The flamboyant, autocratic Alexander Korda, often employing his director brother, Zoltan, and his brilliant designer brother Vincent, gave the cinema some of the most memorable movies of the 1930s and 40s. His output now belongs to Central Television Enterprises, who are planning to re-release all of them, and this imaginative undertaking kicks off with a lovingly restored print of The Four Feathers, made in 1939.
Harry Faversham (Clements), son of a famous military family, is destined from boyhood and against his will, for an army career. Although in company with his three closest friends Durrance (Richardson), Willoughby (Allen), and Burroughs (Gray) to whose sister (Duprez) he is engaged, Faversham is unhappy and resigns his commission on the eve of the regiment's departure to fight in the Sudan. His friends and fiancée send him four white feathers, a shaming accusation of cowardice, and he resolves to prove them wrong.
How Harry does this, disguised as a native in the Sudanese desert, is the stuff of this gung-ho, Boys' Own adventure romance, wonderfully photographed in superb colour. The charge of the dervishes and fuzzy-wuzzies (yes, really!) is terrific, and, although a little overlong, the movie is a wonderful romp for schoolboys (and girls) of all ages.

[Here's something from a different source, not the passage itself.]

First-principles data

We ran MS0 on a MgLaZn₂In(1 0 0) slab [I4̄m2] (6.6 Å thick) (remark: doubtful) and found that its density of electronic states g(E) within roughly 0.2 eV on either side of the Fermi level is 0.793 states/eV per atom. We ran BEEF-vdW on Bi(Sn) (5-fold site) in ZrSnS₂Se₂ [Cm] (on 1 of 4 sublattice sites) (remark: doubtful: it includes the strain energy of another functional's geometry) and found that its energy of substitution is 0.53 eV. We ran TM on Sn(Sb) in Nb₂CSb [R3̄m] (on 1 of 13 sublattice sites) (remark: doubtful: it includes the strain energy of another functional's geometry) and found that its energy of substitution is -0.17 eV. When Sc₄In₃AlN₈ [Pm] is calculated with r²SCAN, the a is 5.524 angstrom, the unit-cell edge length b is 3.195 angstrom and the c lattice constant is 10.56 angstrom.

On a serious note, the film is interesting for its jingoistic notions of heroism, parading ethics that couldn't be further removed from the way we think now. Then, too, the antiquated speech of the upper classes - represented by a string of now dead theatrical knights, notably Sir Ralph Richardson hamming his heart out - is quaintly amusing: "Sorry father had to drag Egypt into it... I hope he understands".